Food groups seek clarity on 'dietary fiber'
Industry worries that the FDA's new approach to defining dietary fiber will cause issues.
A coalition of 12 food and beverage industry associations is asking FDA officials for clarification on the Nutrition Facts label and its impact on dietary fibers. The coalition’s letter notes that FDA’s new approach to defining dietary fiber marks a significant change for the entire food industry and requests enforcement discretion to give companies more time to find viable solutions that meet the new definition.

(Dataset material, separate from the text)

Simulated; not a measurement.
{"formula": "SrGa2P2", "space_group": "R-3m", "property": "infrared spectrum", "method": {"name": "r²SCAN, from the harmonic vibrations at Γ and the Born charges", "program": "dft", "known_error": "In our tests of r²SCAN on 200 measured infrared and Raman lines of 41 crystals, half of the frequencies were within 1.6% and nine in ten within 7%, soft ones worst, but no intensity was compared with a measurement."}, "notes": ["By symmetry, the optical modes are 2A1g + 2Eg, seen in Raman spectra alone; and 2A2u + 2Eu, seen in infrared spectra alone.", "Only a few kinds of bond are examined in naming a mode's motion, so it may also stretch others.", "The lines are at their harmonic, transverse frequencies. Stability away from Γ wasn't calculated. Intensities are areas, averaged over directions and for a mole of the formula as it's written. A relative one has the largest as 100, and is null where symmetry forbids the line. Brackets give the direction of the field that is absorbed. Only the main shares of the kinetic energy are given."], "caution": "The crystal's structure or ground state is in some doubt; see the notes after the results.", "structure": {"cell": {"a": 3.919, "c": 25.236}, "sites": [["Sr", "3a", 0, 0, 0], ["Ga", "6c", 0, 0, 0.4518], ["P", "6c", 0, 0, 0.2523]], "relaxed_in": "r²SCAN", "starting_structure": "a calculated one, made by putting other elements into a structure from the Materials Project or the Crystallography Open Database and relaxing it with the learned potential PET-OMat"}, "values": {"infrared_active_lines": 4, "strongest_line_cm-1": 292, "its_intensity_km_per_mol": 1562, "total_intensity_km_per_mol": 2330, "highest_polar_longitudinal_frequency_cm-1": 345, "lines": [{"frequency_cm-1": 88, "symmetry": "Eg", "relative_intensity": null, "raman_active": true, "kinetic_energy": "Ga 82%, P 18%"}, {"frequency_cm-1": 111, "symmetry": "Eu (⊥ c)", "relative_intensity": 1, "raman_active": false, "kinetic_energy": "Sr 67%, Ga 30%"}, {"frequency_cm-1": 166, "symmetry": "A2u (∥ c)", "relative_intensity": 12, "raman_active": false, "kinetic_energy": "Sr 69%, Ga 25%"}, {"frequency_cm-1": 216, "symmetry": "A1g", "relative_intensity": null, "raman_active": true, "kinetic_energy": "P 52%, Ga 48%"}, {"frequency_cm-1": 257, "symmetry": "A2u (∥ c)", "relative_intensity": 36, "raman_active": false, "kinetic_energy": "P 73%, Ga 27%"}, {"frequency_cm-1": 292, "symmetry": "Eg", "relative_intensity": null, "raman_active": true, "kinetic_energy": "P 82%, Ga 18%", "motion": "stretches Ga–P"}, {"frequency_cm-1": 292, "symmetry": "Eu (⊥ c)", "relative_intensity": 100, "raman_active": false, "kinetic_energy": "P 76%, Ga 22%", "motion": "stretches Ga–P"}, {"frequency_cm-1": 318, "symmetry": "A1g", "relative_intensity": null, "raman_active": true, "kinetic_energy": "Ga 52%, P 48%"}]}, "ground_state": {"method": "r²SCAN", "program": "dft", "energy_above_hull_meV_per_atom": 12, "magnetic_order": "none"}, "notes_on_the_results": {"notes": ["The Born charges, as means over directions and each element's atoms, are 2.66 for Sr, 1.75 for Ga and −3.08 for P. A line's dipole needn't follow from the mean Born charges, since their principal values run from 2.03 to 3.91 for Sr and from 1.00 to 2.12 for Ga.", "The remaining notes are on the crystal's structure and ground state.", "The crystal lies 12 meV per atom above another structure of this formula, one built by analogy with a form of SrGa₂As₂, in space group P2/m.", "In r²SCAN, a gap as narrow as this crystal's is often half the real one, or less."]}, "run_times": {"this_property": ["r²SCAN DFPT Γ-point phonons, permittivity and Born charges with their ground state (5 atoms, 432 k-points, further k-points of its own for the field's response): 3.1 min on 4 vCPUs (Intel Xeon Platinum 8375C)."]}}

In the final rule released in May, FDA issued a restricted list of products that meet the new standard of dietary fiber, defined as “non-digestible soluble and insoluble carbohydrates (with three or more monomeric units), and lignin that are intrinsic and intact in plants; isolated or synthetic non-digestible carbohydrates (with three or more monomeric units) determined by FDA to have physiological effects that are beneficial to human health.” These fibers include cellulose, guar gum, pectin, locust bean gum and others that the agency deems to have physiological health benefits. However, FDA declined to make a determination about the status of other frequently used fibers, such as acacia (gum Arabic), inulin, cotton seed fiber, sugar cane fiber, soy fiber and pea fiber. Instead, the agency asked for comment on the available science regarding the physiological effects of these ingredients.